Where is the high probability of a stream?
Problem formulation
- To quantitatively evaluate uncertainty in parameters derived from a DEM
we can generate multiple realizations of a DEM by starting with different seed
- This approach does not take into account
the spatial dependency of the elevation values in our data
-
We can use geostatistical conditional simulation to generate multiple DEM realizations and use them
to estimate error propagation in derived variables
Computing the surface model
From scattered points (red) to a regular grid (blue)
The scattered points can be the original measured data or a random sampling of a given raster (e.g. DEM)
Computing the surface model
Derive model of spatial distribution of a variable
based on a limited set of discrete scattered observations:
- if the measured data capture features of the distribution at the level of detail needed
for the application we can use interpolation
See GIS582 Spatial interpolation topic
- if the measured data are limited and we know statistical properties of the distribution,
we can use simulation
Spatial interpolation
Given $m$-points $(x_i, y_i, z_i), i=1,m$
find such continuous function $F(x,y)$ that for each $i=1,m$
$$z_i=F(x_i,y_i)$$
$$ F(r) = T(r) + \sum_i^m \lambda_i R(r,r_i) $$
- $r = (x,y)$ is unsampled point and $r_i=(x_i,y_i)$ is a measured point
- $T(r)$ is trend (low order polynomial)
- $λ_i$ are coefficients computed by solving a system of linear equations
- $R(r,r_i)$ is a function of distance between unsampled and measured points (e.g. radial basis function, model variogram)

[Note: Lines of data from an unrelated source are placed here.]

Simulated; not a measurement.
{"material": "amorphous Ga₅₄In₂₆Zn₂₀ oxide", "nominal_atomic_percent": {"Ga": 22.5, "In": 10.83, "O": 58.33, "Zn": 8.33}, "how_its_cells_were_made": "The learned potential PET-MAD-S 1.6 cooled 6 melts of about 102 atoms (starting temperature 3000 to 3300 K) at 67 to 73 K/ps, with its pressure corrected to DFT's, to 45% of their starting temperature, and then to 300 K in a few ps. VASP, in r²SCAN+rVV10 without spin, then relaxed each glass's atoms and volume at 0 K. Springs kept the hot anions from pairing. So fast a quench leaves more disorder than a real glass has, and the composition may really crystallise or unmix.", "cell": "Number 1 of 6. One cell's values scatter about the glass's.", "atoms_in_the_cell": {"Ga": 23, "In": 11, "O": 59, "Zn": 8}, "structure": {"method": "A learned potential's quench, last relaxed in r²SCAN+rVV10 by our DFT code.", "cubic_cell_side_angstrom": 10.736, "positions_angstrom": {"Ga": [[1.93, 4.35, 7.72], [10.04, 10.72, 9.93], [4.07, 2.78, 3.31], [6.51, 3.79, 1.65], [0.71, 6.85, 2.86], [8.75, 7.61, 4.04], [0.02, 4.79, 5.15], [0.96, 10.35, 6.88], [8.31, 9.79, 1.51], [3.64, 7.08, 8.26], [8.21, 5.19, 6.28], [10.15, 7.51, 7.48], [0.14, 2.92, 10.2], [6.12, 2.32, 5.58], [3.0, 3.59, 0.76], [10.2, 10.05, 4.17], [9.59, 7.45, 0.06], [4.52, 5.74, 10.65], [9.53, 4.64, 1.99], [2.6, 9.53, 3.35], [3.35, 8.02, 0.86], [8.39, 1.84, 3.03], [7.68, 9.61, 6.44]], "In": [[6.81, 0.59, 8.69], [2.62, 2.33, 5.59], [4.92, 2.87, 8.8], [9.57, 2.02, 6.79], [4.38, 10.23, 6.78], [7.77, 4.79, 9.72], [6.9, 7.57, 8.67], [2.19, 7.37, 5.83], [4.68, 0.3, 0.84], [5.92, 10.69, 3.69], [0.74, 1.64, 2.3]], "O": [[5.76, 3.61, 3.25], [10.15, 5.51, 3.53], [3.26, 8.98, 5.0], [7.07, 2.83, 9.05], [5.07, 7.41, 0.72], [5.47, 1.43, 7.12], [8.07, 8.08, 2.36], [3.25, 8.85, 7.93], [10.55, 7.17, 9.24], [3.54, 3.51, 7.27], [7.68, 6.45, 4.99], [2.28, 7.91, 2.37], [8.6, 9.3, 4.88], [4.3, 6.78, 6.35], [9.92, 1.96, 8.84], [2.1, 6.18, 7.61], [9.84, 2.93, 2.85], [0.58, 10.21, 8.71], [2.54, 0.57, 6.76], [3.65, 4.12, 4.64], [10.63, 0.54, 5.68], [5.18, 6.36, 8.92], [7.74, 5.72, 7.94], [8.12, 0.55, 7.07], [3.53, 5.17, 1.53], [3.61, 4.13, 9.83], [0.05, 1.2, 0.36], [9.22, 0.2, 2.74], [1.08, 10.52, 3.3], [5.25, 6.64, 3.47], [2.24, 2.29, 3.54], [3.09, 9.74, 0.27], [10.06, 6.05, 6.36], [1.24, 3.33, 0.98], [0.62, 8.57, 6.5], [10.67, 6.28, 1.13], [9.14, 3.7, 5.66], [6.02, 4.59, 0.12], [8.19, 0.16, 10.23], [9.31, 3.91, 0.16], [9.78, 9.22, 0.45], [7.72, 5.15, 2.2], [7.4, 2.21, 1.51], [5.96, 9.52, 5.42], [4.13, 10.26, 2.71], [6.16, 9.41, 7.96], [7.33, 1.42, 4.46], [4.12, 2.29, 1.47], [10.5, 8.18, 3.72], [0.87, 4.27, 9.17], [1.73, 6.06, 4.3], [2.82, 6.93, 10.15], [4.65, 1.53, 4.65], [1.01, 3.6, 6.23], [6.41, 4.11, 5.95], [7.86, 6.89, 10.46], [6.55, 10.33, 1.73], [8.54, 8.4, 7.6], [4.96, 0.95, 9.68]], "Zn": [[8.27, 2.1, 10.54], [5.1, 7.84, 4.91], [6.51, 5.22, 4.03], [1.13, 5.98, 10.05], [2.25, 9.65, 9.37], [3.52, 5.67, 3.39], [4.6, 4.89, 6.16], [6.58, 7.01, 1.79]]}}, "density": {"method": "The volume that VASP's r²SCAN+rVV10 gave after the learned potential's quench.", "known_error": "It was 4% from the measured density (root mean square) in 45 oxide glasses and dense films.", "g_per_cm3": 5.81}, "thermal_conductivity": {"method": "Calculated by the harmonic theory of Allen and Feldman, in r²SCAN+rVV10 without spin, by our plane-wave PAW DFT code. That relaxed the cell's atoms again at its volume, to 0.003 eV/Å, and found its force constants by perturbation theory, at 500 eV and Γ. They were interpolated to 4×4×4 wavevectors, with the long-ranged forces of the Born charges. A mode's diffusivity sums its couplings to the others by the heat flux, and we gave that sum's delta function a Gaussian's standard deviation of 1 meV, which is four spacings of the lower half of the modes. The modes have Bose–Einstein statistics, and the structure is frozen at every temperature. Anharmonicity, the long free paths of sound waves, any electrons' heat and a film's interfaces are left out.", "known_error": "It usually reads low, and it failed its check on films. For about 55 bulk oxide glasses at room temperature, it gave a median 0.8 of the measured value, and 0.65 to 1.1 for eight in ten. About a quarter of those were measured as diffusivities, which we multiplied by our own heat capacities. For 19 oxide and nitride films the median was 0.8 too, but that range was 0.5 to 1.6, and it predicted the changes between one laboratory's films no better than assuming none. In–Zn and In–Ga–Zn oxides read 0.45 to 0.75, and no oxide of Hf or Zr could be checked. Other temperatures are nearly unchecked, and the cold values can be much lower still, as Si₃N₄'s was at 100 K.", "at_300_k_w_per_m_k": 0.8, "along_x_y_and_z_at_300_k_w_per_m_k": [0.755, 0.801, 0.843], "by_temperature_w_per_m_k": {"100 K": 0.458, "150 K": 0.598, "200 K": 0.691, "250 K": 0.755, "300 K": 0.8, "400 K": 0.854, "500 K": 0.884, "600 K": 0.902}}, "dielectric_response": {"method": "Perturbation theory in r²SCAN+rVV10 by our DFT code, on a shifted 2×2×2 mesh, with the ions' part from the harmonic modes at Γ. One soft mode can dominate that part in a cell.", "known_error": "These weren't themselves checked against measurements. In 356 oxide cells both constants were a median 2% above those of a method in VASP, whose static constant erred by about 25% against measured oxides. That one was 1.6 to 1.8 times too high for five of nine films with much La or Zr, and only 0.4 to 0.6 of the four highest measured constants, those of Nb₂O₅, SrTa₂O₆, LaLuO₃ and a bismuth borate.", "electronic_dielectric_constant": 3.96, "static_dielectric_constant": 15.3, "mean_born_charges_e": {"Ga": 2.96, "In": 3.23, "O": -2.04, "Zn": 2.11}}, "run_times": ["r²SCAN+rVV10 relaxation, perturbation theory with a field and Allen–Feldman sums in our DFT code (101 atoms): 592 s on 16 vCPUs (AMD EPYC)."]}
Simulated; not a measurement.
{"formula": "Sn2P2Se6", "space_group": "P2_1/c", "property": "relaxed structure and ground state", "method": {"name": "OFR2", "program": "VASP 6.6.1", "in_general": "The crystal is relaxed with density functional theory in VASP, a plane-wave PAW code, using OFR2, a meta-GGA functional that takes the density's Laplacian in place of the orbitals' kinetic energy, with spin. DFT starts from a learned potential's guess (PET-MAD or PET-OMat) where that lies near the starting structure, and from the starting structure too where the guess goes far. A few collinear magnetic orders are tried wherever a moment survives, and the relaxation keeps the starting symmetry unless such an order lowers it. All this is at 0 K, for perfectly ordered crystals, without zero-point energy, spin–orbit coupling, a Hubbard U or long-range dispersion forces. VASP gives the energies, forces and stresses, and our own optimiser moves the atoms and the cell, with the stress corrected for the finite cutoff. In our tests 14 of 17 magnets with up to four atoms gave a result, for 4 to 38 core-hours each, and most larger ones hadn't after three hours on 16 CPUs. Its stress missed its energy's slope by enough to move the volumes of elemental H, Mn and Fe by 4 to 5%, and its forces on Zr were noisy by up to 0.08 eV/Å. Two elements that it doesn't take here converged in it to energies that seem too low by over 0.1 eV per atom, and a compound could do the same.", "caveats": ["In our tests this functional took one or more elements, which it isn't run on, to energies that seem too low by over 0.1 eV per atom. A compound could do the same."]}, "notes": ["Its formula, as written here, counts as 2 formula units."], "values": {"volume_Å3_per_atom": 25.31, "density_g_per_cm3": 5.07, "formation_energy_eV_per_atom": -0.248, "band_gap_eV": 1.18, "least_direct_gap_eV": 1.29, "magnetic_order": "none"}, "structure": {"cell": {"a": 6.807, "b": 7.65, "c": 11.811, "beta": 124.6}, "sites": [["Sn", "4e", 0.2431, 0.1243, 0.2852], ["P", "4e", 0.1253, 0.6059, 0.0681], ["Se", "4e", 0.1032, 0.1871, 0.9397], ["Se", "4e", 0.2931, 0.6989, 0.9633], ["Se", "4e", 0.3854, 0.0108, 0.7695]], "relaxed_in": "OFR2", "starting_structure": "a measured one from the Crystallography Open Database", "before_relaxation": {"space_group": "P2_1/c", "cell": {"a": 6.81, "b": 7.679, "c": 11.706, "beta": 124.47}, "sites": [["Sn", "4e", 0.2158, 0.1251, 0.254], ["P", "4e", 0.1249, 0.6062, 0.0649], ["Se", "4e", 0.1083, 0.1916, 0.944], ["Se", "4e", 0.2862, 0.6979, 0.9585], ["Se", "4e", 0.3787, 0.0075, 0.7693]]}}, "measured": ["Measured at an unlisted temperature: a = 6.810 Å, b = 7.679 Å, c = 11.706 Å and β = 124.47° (Soviet Physics, Crystallography 33, 761, 1988; COD 1540830). The relaxed volume is 0.3% larger. In the measured cell, the relaxed fractional coordinates put the farthest atom 0.30 Å from its measured place."], "notes_on_the_results": {"notes": ["Relaxed Sn₂P₂Se₆ (its formula unit is taken as SnPSe₃): space group P2_1/c, 20 atoms in the primitive cell, 25.31 Å³ per atom, 5.07 g/cm³", "Neighbours: Sn has 7 Se at 2.88 to 3.41 Å [1 more Se at 3.66 Å]. P has 3 Se (2 at 2.19 and 1 at 2.22 Å) and 1 P at 2.24 Å. Se1 has 1 P at 2.19 Å and 2 Sn at 2.88 and 3.34 Å. Se2 has 1 P at 2.22 Å and 3 Sn (1 at 2.91, 1 at 3.14 and 1 at 3.41 Å). Se3 has 1 P at 2.19 Å and 2 Sn at 2.99 and 3.12 Å. The shortest Sn–P distance is 3.61 Å.", "DFT ends in this structure both from the starting structure and from a learned potential's guess.", "Formation energy: −0.248 eV per atom, from grey Sn (space group Fd-3m), black P (space group Cmce; measured enthalpies usually start from red P or else from white P, which lies higher) and trigonal Se (space group P3_121).", "Magnetism: no moments survive from a start with parallel spins.", "Band gap (OFR2): 1.18 eV, indirect, from a point near k = (0.02, 0.3, −0.03) to a point near k = (0.41, 0, −0.71). The least direct gap is 1.29 eV, at a point near k = (0.41, 0, −0.69). Here k is in the reciprocal axes of the conventional cell."]}, "run_times": {"this_calculation": ["VASP, OFR2 single point, 3 runs (20 atoms): from 2.4 min (12 k-points, spin-polarised, light settings) to 3.1 min (48 k-points) on 16 vCPUs, summing to 8.7 min.", "The learned potential PET-OMat, finite-difference Hessian to precondition DFT's relaxation, 2 runs (20 atoms): 11 s each on 4 vCPUs (AMD EPYC).", "VASP, OFR2 relaxation, 2 runs (20 atoms): 10 min (8 k-points, 9 steps) and 22 min (12 k-points, 18 steps) on 16 vCPUs (Intel Xeon).", "VASP, OFR2 single point with band energies (20 atoms, 24 k-points, bands at 188 k-points): 16 min on 16 vCPUs (AMD EPYC).", "Together these used 15 vCPU-hours."]}}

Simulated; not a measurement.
{"material": "amorphous As₄₈Se₅₂", "family": "chalcogenide glasses", "design": {"Ge": 0, "As": 48, "Sb": 0, "Si": 0, "Ga": 0, "chalcogens": {"Se": 100}}, "nominal_atomic_percent": {"As": 48, "Se": 52.0}, "method": "One small cell of this glass, which a learned potential quenched from the melt. r²SCAN-D3 in the DFT code relaxed the atoms without spin, in a cell whose volume the potential had set, and HSE06 was run on the result. A gap lies between a cell's highest filled and lowest empty levels at Γ. The gap without tail states leaves about four orbitals per hundred atoms out of each band. The formation energy is from the elements' crystals, with no correction. The quench is many orders of magnitude faster than any real melt's, and the glass has no hydrogen or pores, so a deposited film may be denser or lighter. This composition may crystallise or unmix when it is really melted. In tests r²SCAN-D3 lowered the potential's resting cells by 20 to 75 meV/atom, so the potential's structures are approximate.", "check_against_measurements": "None of these values has been checked against measurements.", "atoms_in_the_cell": {"As": 38, "Se": 42}, "shows_crystalline_order": false, "formation_energy_ev_per_atom": -0.016, "r2scan_gap_ev": 1.255, "r2scan_gap_without_tail_states_ev": 1.618, "hse06_gap_ev": 1.686, "hse06_gap_without_tail_states_ev": 2.104, "relaxation": {"converged": true, "steps": 31, "energy_change_ev": -2.581, "largest_force_left_ev_per_angstrom": 0.045}, "structure_from_the_learned_potential": {"cubic_cell_side_angstrom": 13.4, "positions_angstrom": {"As": [[11.802, 1.586, 2.771], [11.588, 1.632, 8.383], [9.703, 5.555, 8.954], [5.613, 6.042, 10.735], [11.91, 3.937, 3.705], [8.706, 7.492, 10.16], [6.866, 7.902, 3.59], [1.082, 4.708, 1.746], [10.696, 12.199, 0.101], [13.298, 9.806, 0.948], [0.989, 7.2, 4.377], [0.192, 8.771, 12.085], [2.032, 2.268, 9.49], [13.167, 4.559, 9.097], [6.499, 5.519, 2.981], [8.94, 12.384, 10.183], [6.205, 10.362, 0.88], [11.891, 9.989, 4.783], [5.8, 9.265, 6.329], [4.562, 8.104, 12.233], [11.437, 6.823, 6.097], [13.251, 2.549, 12.352], [9.139, 1.935, 7.769], [2.098, 0.716, 1.771], [5.408, 0.529, 1.368], [4.314, 1.391, 8.872], [3.443, 7.159, 4.998], [11.795, 9.09, 7.108], [8.926, 3.05, 4.383], [0.909, 0.984, 5.154], [8.258, 3.928, 11.685], [10.122, 9.994, 12.448], [3.931, 11.414, 8.488], [6.217, 4.902, 5.38], [3.639, 13.342, 6.947], [4.531, 8.653, 3.174], [10.329, 12.045, 8.067], [3.116, 3.783, 11.144]], "Se": [[1.262, 13.182, 7.232], [6.198, 9.796, 11.922], [9.176, 6.331, 6.737], [10.624, 0.09, 11.487], [4.426, 12.913, 10.336], [3.583, 12.526, 0.7], [12.317, 3.52, 7.085], [12.094, 4.897, 1.523], [11.878, 9.892, 10.828], [11.954, 0.546, 4.935], [3.839, 2.123, 2.603], [0.891, 4.043, 4.097], [9.537, 9.818, 7.502], [3.778, 8.166, 7.132], [6.619, 3.556, 0.037], [8.831, 5.024, 2.933], [8.319, 6.311, 12.243], [6.606, 2.584, 4.853], [10.946, 7.92, 3.997], [1.679, 12.657, 3.661], [4.775, 10.583, 4.575], [8.919, 13.268, 6.569], [1.937, 10.354, 11.564], [1.231, 0.888, 11.272], [5.538, 1.644, 12.606], [6.581, 7.437, 9.057], [7.562, 12.293, 0.805], [11.665, 3.084, 10.411], [6.224, 11.004, 7.955], [11.867, 6.559, 9.393], [3.829, 4.784, 5.19], [13.109, 12.08, 0.16], [7.798, 8.611, 1.507], [1.027, 4.66, 11.999], [3.215, 8.769, 10.366], [0.877, 9.596, 4.599], [7.95, 1.126, 9.702], [9.397, 1.474, 2.609], [6.784, 3.98, 9.817], [1.597, 7.062, 2.031], [11.064, 8.932, 0.99], [3.575, 5.492, 9.538]]}}, "structure_relaxed_by_dft": {"cubic_cell_side_angstrom": 13.4, "positions_angstrom": {"As": [[11.674, 1.654, 3.058], [11.821, 1.581, 7.682], [9.576, 5.446, 8.934], [5.57, 6.622, 11.536], [11.584, 4.074, 3.56], [9.199, 7.301, 10.584], [6.43, 7.448, 3.831], [0.911, 4.407, 1.449], [10.482, 12.495, 0.017], [13.011, 9.718, 0.735], [0.686, 7.15, 3.861], [13.361, 9.014, 11.802], [2.472, 2.458, 9.514], [13.357, 4.467, 8.892], [5.91, 5.203, 2.984], [8.943, 12.528, 9.978], [5.374, 10.28, 1.559], [11.988, 9.738, 4.492], [6.467, 9.206, 6.461], [4.016, 8.416, 12.341], [11.815, 6.859, 6.764], [13.179, 2.452, 11.943], [9.323, 1.753, 7.182], [2.025, 1.154, 1.671], [5.534, 0.614, 1.314], [4.669, 1.341, 9.213], [3.344, 6.955, 6.111], [12.06, 9.329, 6.967], [8.617, 2.999, 4.266], [1.229, 1.354, 5.397], [8.324, 3.668, 11.376], [9.824, 10.301, 12.456], [4.132, 11.466, 8.24], [6.005, 4.516, 5.36], [4.04, 0.262, 7.042], [4.06, 8.15, 4.023], [10.395, 12.016, 7.977], [3.239, 3.831, 11.441]], "Se": [[1.666, 13.305, 7.298], [5.564, 10.22, 12.58], [9.376, 6.566, 6.817], [10.651, 0.232, 11.305], [4.384, 12.641, 10.352], [3.515, 12.877, 0.701], [12.202, 3.791, 6.816], [11.648, 4.462, 1.233], [11.47, 10.033, 10.734], [12.282, 0.553, 5.281], [3.404, 3.031, 1.836], [0.602, 4.001, 3.837], [9.736, 9.784, 7.413], [5.191, 7.408, 7.577], [6.274, 3.463, 12.602], [8.244, 4.759, 2.595], [9.073, 5.792, 12.379], [6.385, 2.206, 4.733], [11.651, 7.479, 3.653], [2.208, 13.32, 3.783], [4.688, 10.172, 5.145], [9.133, 12.999, 6.206], [1.63, 10.686, 11.371], [1.391, 0.954, 11.032], [6.18, 1.102, 12.408], [6.92, 8.028, 10.18], [6.964, 12.078, 1.769], [11.714, 3.129, 10.09], [6.47, 10.951, 8.089], [12.488, 6.72, 9.087], [3.617, 4.586, 5.631], [12.799, 12.106, 0.576], [6.883, 8.385, 1.661], [0.901, 4.612, 11.815], [3.082, 9.194, 10.269], [0.992, 9.559, 4.135], [8.056, 1.173, 9.17], [9.348, 1.211, 2.811], [7.407, 4.483, 9.27], [1.407, 6.803, 1.576], [10.733, 9.026, 0.844], [3.908, 5.64, 10.017]]}}, "run_times": ["a learned potential's quench at 0.5 K/ps in LAMMPS, 4 melts to a run, 4 runs (400 atoms): 4,212 to 5,400 s each on 4 vCPUs (AMD EPYC, Intel Xeon).", "a learned potential's quench of 6 small cells in LAMMPS (79 atoms): 334 s on 4 vCPUs (AMD EPYC).", "r²SCAN-D3 relaxation, 6 runs (79 to 80 atoms): 153 to 408 s each on 16 vCPUs (AMD EPYC).", "r²SCAN-D3 single point, 6 runs (79 to 80 atoms): 9 to 13 s each on 16 vCPUs (AMD EPYC).", "HSE06 single point, 6 runs (79 to 80 atoms): 24 to 154 s each on 16 vCPUs (AMD EPYC, Intel Xeon)."]}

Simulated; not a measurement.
{"formula": "BaZn(CO3)F2", "space_group": "P6_3/m", "property": "surface energy and band edges", "of": {"face": "(1 0 -1 0)", "termination": "half a plane of Ba, with O at 0.44 Å beneath it as cut"}, "method": {"name": "r²SCAN on a slab, with HSE06 for the band edges that are marked so", "program": "dft", "known_error": "In our tests on ten faces, ionisation energies were on average 0.4 eV off in HSE06 and 0.8 in r²SCAN, and up to 1.1 and 1.7 too low (MgO), and seven faces' affinities 0.3 and 0.4 eV off on average, and up to 0.9 and 1.2; the surface energy is untested."}, "notes": ["The band edges are the crystal's own, and leave out the face's states in the gap.", "The cut leaves half of one plane on each side, and a face that ends in a whole plane can have very different values.", "The cut breaks 12.6 Ba–F (2.84 Å), 12.6 Ba–O (2.95 Å) and 4.2 Zn–O (2.02 Å) bonds per nm², for the two new faces together.", "The slab is bare and stoichiometric. A learned potential (PET-OMat) chose its cut and starting positions, from which r²SCAN relaxed it, with its middle held. A reconstruction may have been missed.", "The remaining notes are on the crystal's structure and ground state.", "The gap in r²SCAN is typically 20 to 30% too narrow, by our tests."], "caution": "Some of these results are doubtful; see the notes after them.", "structure": {"cell": {"a": 4.853, "c": 9.812}, "sites": [["Ba", "2b", 0, 0, 0], ["Zn", "2c", "1/3", "2/3", 0.25], ["C", "2d", "2/3", "1/3", 0.25], ["O", "6h", 0.3777, 0.1036, 0.25], ["F", "4f", "1/3", "2/3", 0.0456]], "relaxed_in": "r²SCAN", "starting_structure": "a measured one from the Crystallography Open Database", "slab": {"atoms": 160, "thickness_A": 21.0, "surface_cell": {"a": 9.71, "b": 9.81, "gamma": 90.0}}}, "values": {"surface_energy_J_per_m2": 0.77, "ionisation_energy_eV": 6.25, "electron_affinity_eV": 0.46, "ionisation_energy_hse06_eV": 7.23, "electron_affinity_hse06_eV": 0.09, "gap_at_face_eV": 4.61, "filled_surface_states_above_valence_top_eV": 0.8, "empty_surface_states_below_conduction_bottom_eV": 0.37, "tensile_surface_stress_averaged_over_directions_N_per_m": 0.1, "outer_atoms_move_out_from_slab_middle_A": {"Ba": -0.27}}, "ground_state": {"method": "r²SCAN", "program": "dft", "energy_above_hull_meV_per_atom": 0, "magnetic_order": "none"}, "notes_on_the_results": {"notes": ["Relaxing moves F atoms by up to 1.7 Å, so the values are of a face that has rearranged, and may no longer end as it was cut.", "The lowest of the face's empty states lies only 0.83 eV under the vacuum level, and so may reach well outside the face."]}, "run_times": {"this_property": ["The learned potential PET-OMat, first guess at the structure, which DFT may not use (16 atoms): 10 s on 4 vCPUs (AMD EPYC).", "The learned potential PET-OMat, screening and relaxations of candidate slabs, 3 runs (at most 128 atoms): from 4.2 min (1 face) to 29 min (14 faces) on 16 vCPUs, summing to 41 min.", "r²SCAN single point, 9 runs: from 11 s (32 atoms, 54 k-points) to 78 s (160 atoms, 9 k-points, cell with vacuum) on 16 vCPUs (AMD EPYC), summing to 4.5 min.", "r²SCAN single point, 4 runs: from 8 s (16 atoms, 75 k-points) to 33 s (32 atoms, 25 k-points, cell with vacuum) on 4 vCPUs (AMD EPYC), summing to 85 s.", "r²SCAN relaxation in a fixed cell, 6 runs (cell with vacuum): from 14 s (32 atoms, 16 k-points, 4 steps) to 2.9 min (160 atoms, 4 k-points, 7 steps) on 16 vCPUs (AMD EPYC), summing to 7.3 min.", "r²SCAN single point with band energies, 3 runs (cell with vacuum): from 31 s (48 atoms, 25 k-points, bands at 14 k-points) to 3.7 min (160 atoms, 9 k-points, bands at 12 k-points) on 16 vCPUs (AMD EPYC), summing to 5.9 min.", "r²SCAN single point with band energies, 2 runs (16 atoms, bands at 1 k-point): 7 s (32 k-points) and 8 s (75 k-points) on 4 vCPUs (AMD EPYC).", "HSE06 single point with band energies (16 atoms, 32 k-points, bands at 1 k-point): 16 s on 16 vCPUs (AMD EPYC).", "HSE06 single point, 2 runs (cell with vacuum): 84 s (32 atoms, 9 k-points) and 12 min (64 atoms, 3 k-points) on 16 vCPUs (AMD EPYC).", "HSE06 single point (96 atoms, 4 k-points, cell with vacuum): 2.8 min on 16 vCPUs (AMD EPYC).", "Together these used 20 vCPU-hours.", "These runs were for 3 cuts of its faces together."]}}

then use $F(r)$ to compute $z$ at unsampled grid points
Spatial interpolation
The problem of finding $F(x,y,)$ that passes through (or close to) the given points does not have a unique solution:
Interpolation with radial basis functions
Variational approach is based on minimizing:
- deviations from the given points
- smoothness seminorm or roughness penalty
Radial basis functions: multiquadrics, splines
Physics-based interpretation: spline interpolation function is a thin flexible plate with tunable bending energy,
formally equivalent to universal kriging
Spline tension rescales distances, it has similar effect to shortening range in kriging
or decreasing the distance weight exponent in IDW
Spline: tension
Tension controls the stiffness of the plate:
- high tension: soft rubber sheet, short range
- low tension: stiff steel plate, long range
Spline: tension t=160
Spline: tension t=40
Spline: tension t=10
Spline: tension
High tension, short range of influence, soft rubber sheet, results in a rough surface with a peak or pit in each data point
Low tension, long range of influence, stiffer steel plate, results in a smoother surface with possible overshoots.
Note that tension is inverse of stiffness
Spline: smoothing
Smoothing controls the deviation from the data points, large smoothing results in trend surface $T(x,y)$
Reduces overshoots, noise, improves numerical stability, can be applied to individual points
Geostatistical approach to interpolation
General equation
$$
F(r) = T(r) + ∑ λ_j R(r,r_j) \; j=1,m
$$
- $r = (x,y)$ is location of a unsampled grid point,
- $r_j=(x_j,y_j$) is location of a measured point
- $T(r)$ is trend (low order polynomial),
- $λ_j$ are coefficients
- $R(r,r_j)$ is a model variogram (function of distance between unsampled and measured point)
The coefficients $λ_j$ are found by solving a system of $m$ linear equations
Geostatistical approach
We assume that the points that are close to each other have smaller differences in measured values
than the points that are farther appart
- Model variogram $R(r,r_j)$ is derived by fitting a suitable function to empirical variogram
- empirical variogram is derived from data as
$$
\gamma (h) = (1/m_h) ∑[z(r_i) - z(r_j)]^2 \; i=1,…, m_h
$$
which is mean square of differences in measured values $z$ for points that are separated
by a distance $h$ (with some tolerance defining the size of histogram bin)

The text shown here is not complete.